#### Try it
According to the column on streaming channels and the film DAHOMEY, at which university do the students hold their debate?

It’s funny to see Apple allow their streaming service to become a channel on Amazon’s Prime Video considering how much they’ve always sought to stand apart on their own. You still can’t Chromecast from their app since they’d rather you use their own propriety AirDrop instead. I guess that’s now been proven to have more to do with what they think about Google than what they desire for themselves.
I personally love the idea. For $10 I can subscribe for a month and watch whatever I want through my Prime channels. That’s where I pay for my Max and AMC+ too (the latter of which has its own intriguing subscription model considering it’s cheaper than Shudder despite including Shudder along with Sundance Now and IFC Films Unlimited). And I can Chromecast everything from there. (Sorry, Apple.)
It’s one more example of Cable 2.0. Yes, it’s dumb to just be going back to the same old model. Yes, it’s criminal the way studios have been exploiting this shift to cut creatives out of residuals. But, for me, the consumer, it’s great. I can actually pay for the stuff I want instead of bloated packages with stuff I don’t. And since I’m already forced to pay $90 a month for internet alone (the peril of living in a city where one cable company has a monopoly), I’d rather not give them more.
What I Watched:
DAHOMEY
(limited release)
There are three things happening during Mati Diop’s DAHOMEY, a documentary account of twenty-six royal treasures stolen from the Republic of Dahomey by France being repatriated back to what is now the Republic of Benin. One: the treasures’ own experience of their return as depicted through a booming voice against a black screen. Two: a rousing debate by students at the University of Abomey-Calavi about what, in their estimation, this act means … and doesn’t mean. Three: the ultimate result with citizens traveling to the museum to view these artifacts while politicians applaud themselves for making it happen.
It’s a powerful account of just how complex the concept of colonialism remains and how its hold on freed nations doesn’t automatically disappear via independence. The poetic the words Diop gives the treasures is thought-provoking on its own by providing them the dream of seeing daylight again while also the cynicism of wondering whether trading one museum for another really changes anything, but the arguments made by the students are what resonate most because they are the real victims here. They’re the ones who’ve lost the ability to grow up with the physical portion of their heritage existing alongside the spiritual portion.
And none of them are wrong despite their passionate rejections of what the others are saying. It is an insult that France only returned twenty-six pieces of an estimated seven thousand in their possession because it does extend their hold on Benin by positing they control the artwork’s fate rather than the descendants of its creators. But it’s also a victory that the nation now has twenty-six more pieces of its history than it did yesterday because you cannot hope to reclaim everything if you never take the steps to start the process. Both things can be true. The Beninese people can rejoice in what was accomplished while continuing to fight for everything that must still be done.

#### Material supplied
Relaxed point defects in BaSr2Mg2Cu2P4 (P-3)

Each is one defect in a periodic cell, named by the atoms that it adds and removes. Nearby atoms may have rearranged, and its site needn't be the most stable one. Unless it was free, the lattice is the bulk crystal's, which may come from another functional.

Ba in place of one P atom (Ba10Cu18Mg18P35Sr18, charge +4, atomic moments summing to 0.3 μB), loosely relaxed in r2SCAN:
99
Lattice="10.9696 6.3333 0 0 12.6667 0 0 0 16.1046" pbc="T T T"
Mg 8.526 6.317 0.845
Mg 1.203 2.135 0.876
Mg 4.902 4.242 0.868
Mg 1.226 6.319 0.886
Mg 4.862 8.458 0.874
Mg 1.233 10.578 0.875
Mg 8.562 10.581 0.878
Mg 4.882 12.65 0.902
Mg 8.512 14.797 0.872
P 9.73 8.427 1.647
P 2.483 4.236 1.668
P 6.074 6.375 1.655
P 2.418 8.423 1.681
P 6.143 10.555 1.692
P 2.424 12.714 1.698
P 9.756 12.717 1.671
P 6.074 14.759 1.67
P 9.789 16.885 1.651
Sr 3.636 2.208 3.535
Sr 10.875 6.339 3.522
Sr 7.352 8.386 3.529
Ba 7.336 4.269 3.602
Sr 0.006 8.447 3.63
Ba 3.613 10.471 3.563
Sr 7.42 12.689 3.551
Ba 0.018 4.228 3.653
Sr 3.661 6.331 3.654
Cu 1.813 12.661 5.783
Cu 9.822 12.712 5.841
Cu 6.338 15.127 5.83
P 1.27 2.161 5.906
Cu 2.457 4.238 5.865
P 4.842 4.19 5.899
P 1.225 6.361 5.891
Cu 6.152 6.381 5.892
P 8.524 6.353 5.865
Cu 2.408 8.429 5.876
P 4.858 8.439 5.91
Cu 9.696 8.418 5.875
Cu 6.433 10.035 5.854
P 1.213 10.482 5.894
P 8.6 10.562 5.879
P 8.62 14.776 5.88
Cu 9.761 16.917 5.874
Ba 4.696 12.512 6.576
Sr 0.011 4.237 8.081
Sr 7.34 4.267 8.117
Ba 3.66 6.315 8.104
Sr 10.96 14.765 8.123
Ba 10.893 6.332 8.167
Sr 7.352 8.377 8.207
Ba 7.628 12.673 8.203
Sr 3.491 2.426 8.323
Sr 3.448 10.169 8.379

#### Exercise result
The University of Abomey-Calavi.